In August 1879, Ter-Tadevos took his ten-year-old son Hovhannes to Etchmiadzin to study at the Gevorgyan Seminary, but when he saw student’s pale faces he gave up his intention.
After returning from Etchmiadzin to Dsegh, Toumanian's father heard about Jalalogli's (now Stepanavan) newly opened school for boys and girls. In the fall of 1879, he took his two sons, Hovhannes and Rostom, there to study in the large and exemplary school, founded on the initiative of teacher Tigran.
Tigran Ter-Davtyan was a close friend of Ter-Tadevos.

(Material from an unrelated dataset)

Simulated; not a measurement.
{"formula": "LiPrO2", "space_group": "P2_1/c", "property": "point defect", "of": {"defect": "interstitial H"}, "method": {"name": "r²SCAN supercell at one k-point, searched from several starting structures in PBEsol, corrected for its size, and set against HSE06's band edges", "program": "VASP 6.6.1, with our DFT code for the band edges and the permittivity, and pydefect 0.10.1 for the correction", "known_error": "Hydrogen's levels were 0.07 eV from measured ones on average in eight semiconductors, though in wide gaps it came out deep where a shallow state is also seen; formation energies were 0.5 eV off for Schottky and Frenkel pairs, nearly all in halides, and a like calculation of neutral oxygen vacancies was 0.8 eV off."}, "notes": ["Charges from +1 to −1 were calculated, in a supercell of 64 atoms whose images lie 9.5 Å apart. There, at one mean-value k-point, away from Γ, VASP relaxed twelve defect structures with PBEsol, and then, with r²SCAN, the best at each charge that the defect held. A relaxation stops, often at its first step in the second functional, once it is predicted to gain under 4 meV more in the first or 8 meV in the second, and that gain is counted. One that runs out of steps may have up to 50 meV left. The size correction (after Kumagai and Oba) uses a static permittivity of 15.1 to 19.5 by axis.", "Aligned by the mean electrostatic potential, HSE06's valence-band top lies 0.74 eV below r²SCAN's, and its conduction-band bottom 0.22 eV above r²SCAN's, whose gap is 3.99 eV with the supercell's settings. The 4f electrons of Pr are held in the core, so any band edge, level or trapping that they would bring is left out. Unless it is said below, a deep level stays put while those edges move, so its depth changes by that edge's shift.", "The competing phases have Pr only as trivalent, so a real phase with another valence could raise the defect's least cost.", "Only its likeliest places were calculated, so a lower one may have been missed. Only the nearest neighbours are listed, so longer bonds may be left out. HSE06 often makes so wide a gap too narrow, by a few tenths of an eV or, in the widest, by over 2 eV, so levels may lie further from one edge or both than is given, and one just inside the true gap may be missed. The edges' error also passes into the formation energies of charged states, and of those with a shallow or localised carrier.", "The remaining notes are on the crystal's structure and ground state.", "Pr is calculated as trivalent, with its 4f electrons held in the core, so their moment and levels are left out. Its PAW file is pslibrary's, regenerated with an added f projector that was set by agreement with VASP.", "Pr's filled 4f level can really lie above the anions' bands, and narrow the gap greatly.", "The gap in r²SCAN is usually too narrow, unless a real 4f level lies inside it."], "caution": "Some of these results are doubtful; see the notes after them.", "values": {"host_band_gap_eV": 4.96, "stable_charges": [1, -1], "transition_levels": [{"charges": "+1/-1", "above_valence_band_eV": 3.26, "below_conduction_band_eV": 1.7}], "formation_energy_with_fermi_level_at_valence_band_top_eV": {"+1": -1.62, "-1": 4.89}, "formation_energy_with_fermi_level_in_mid_gap_eV": 0.86, "growth_for_these_energies": {"favours_the_defect": "most", "chemical_potentials_from_elements_at_0_K_eV": {"H": -0.71}, "in_equilibrium_with": ["H₂ gas at 1000 K and 1 bar"]}}, "structure": {"cell": {"a": 5.813, "b": 6.146, "c": 5.827, "beta": 102.26}, "sites": [["Li", "4e", 0.1638, 0.1418, 0.1888], ["Pr", "4e", 0.2989, 0.57, 0.1984], ["O", "4e", 0.0733, 0.6305, 0.7961], ["O", "4e", 0.4084, 0.2386, 0.9838]], "relaxed_in": "r²SCAN", "starting_structure": "a calculated one from the Materials Project"}, "ground_state": {"method": "r²SCAN", "program": "our DFT code", "energy_above_hull_meV_per_atom": 0, "magnetic_order_without_4f_moments": "none"}, "notes_on_the_results": {"notes": ["The level (+1/−1) takes more than one electron at once (negative U), and there the charge 0 lies 0.85 eV higher with its electron self-trapped (and its self-interaction taken out).", "At a charge of +1, it has 1 O at 0.99 Å. At a charge of −1, it has 1 Li at 1.68 Å and 3 Pr at 2.20 to 2.38 Å.", "These further numbers aren't settled. The distortion that traps the electron costs 2.93 eV, so that its light would peak at 1.18 eV.", "With the Fermi level at the valence-band top, the formation energy is 2.49 eV at a charge of 0. By these runs that charge is never stable.", "H₂ is taken as no richer than at 1000 K and 1 bar, and all else is at 0 K. Steam and hydrogen's other gaseous compounds are counted only as solids at 0 K, so in a crystal that hydrogen reduces easily the true formation energy is higher. With the Fermi level less than 1.62 eV above the valence-band top, or less than 0.06 eV below the conduction-band bottom, its energy is below zero, so it would form until it had pushed the Fermi level back.", "The remaining notes are on the crystal's structure and ground state.", "Learned potentials relaxed some other structures of this formula and put them higher, and DFT didn't calculate them, so one may still be lower."]}, "run_times": {"this_property": ["Our DFT code, r²SCAN single point (16 atoms, 48 k-points): 10 s on 4 vCPUs (AMD EPYC).", "Our DFT code, HSE06 single point with band energies (16 atoms, 30 k-points, bands at 3 k-points): 73 s on 16 vCPUs (AMD EPYC).", "Our DFT code, r²SCAN single point with band energies (16 atoms, 90 k-points, bands at 4 k-points): 12 s on 4 vCPUs (AMD EPYC).", "Our DFT code, r²SCAN DFPT Γ-point phonons, permittivity and Born charges with their ground state (16 atoms, 48 k-points, 4×4×4 k-mesh for the field's response in a reduced basis, 128-point k-mesh for the sum of the electric susceptibility): 4.5 min on 16 vCPUs (AMD EPYC).", "pydefect, finite-size charge corrections, 18 runs: 1 to 3 s each on 4 vCPUs, summing to 40 s.", "Its runs, timed or not, include those on the perfect crystal, and any on an element, but not those behind its hull of competing phases."]}}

At the time of Toumanian's admission to Jalaloghli School, the number of pupils in the boys' school was 125, and in the girls' school - 60.
The school had a regular teaching staff of four male and two female teachers. The following subjects were taught here with a new pedagogical approach: Armenian language, history, Russian language, geography, arithmetic, singing, French, physics and general history.
The inspector of the school, teacher of geography and history was Tigran Ter-Davtyan, one of the educated and developed individuals of the time.
Toumanian particularly liked the teacher's history lessons, especially when he told his travel impressions of Constantinople, Jerusalem and Egypt.
Tigran Ter-Davtyan organized “learning” classes in his house in order to increase the studen’s educational progress, which Toumanian also attended. The lessons were conducted by the teacher’s eldest daughter Vergine.
The teacher also had a rich library, which the students used during reading hours: sometimes teacher Tigran took part of those hours by reading and translating excerpts from the French illustrated edition of Hugo’s “Les Miserables”.
In the warm atmosphere of those evenings, a feeling of tender closeness towards Vergine is formed in young Toumanian. As an answer to Vergine’s remark “Maybe you'll forget about your lessons as you're obsessed with me”, Toumanian wrote his first love verse “A part of my soul” (1881) (it is the first among those preserved).
It was the time that young Toumanian stood out for his poetic skills, writing not only love, but also patriotic and satirical poems: for instance, “Sway” (1882), “When the strict winter passes away” (1883), “The Armenian Merchants” (1883).
After 1882-1883 academic year, the history of the school’s four-year existence ended by order of the tsarist government – Toumanian returns to the village.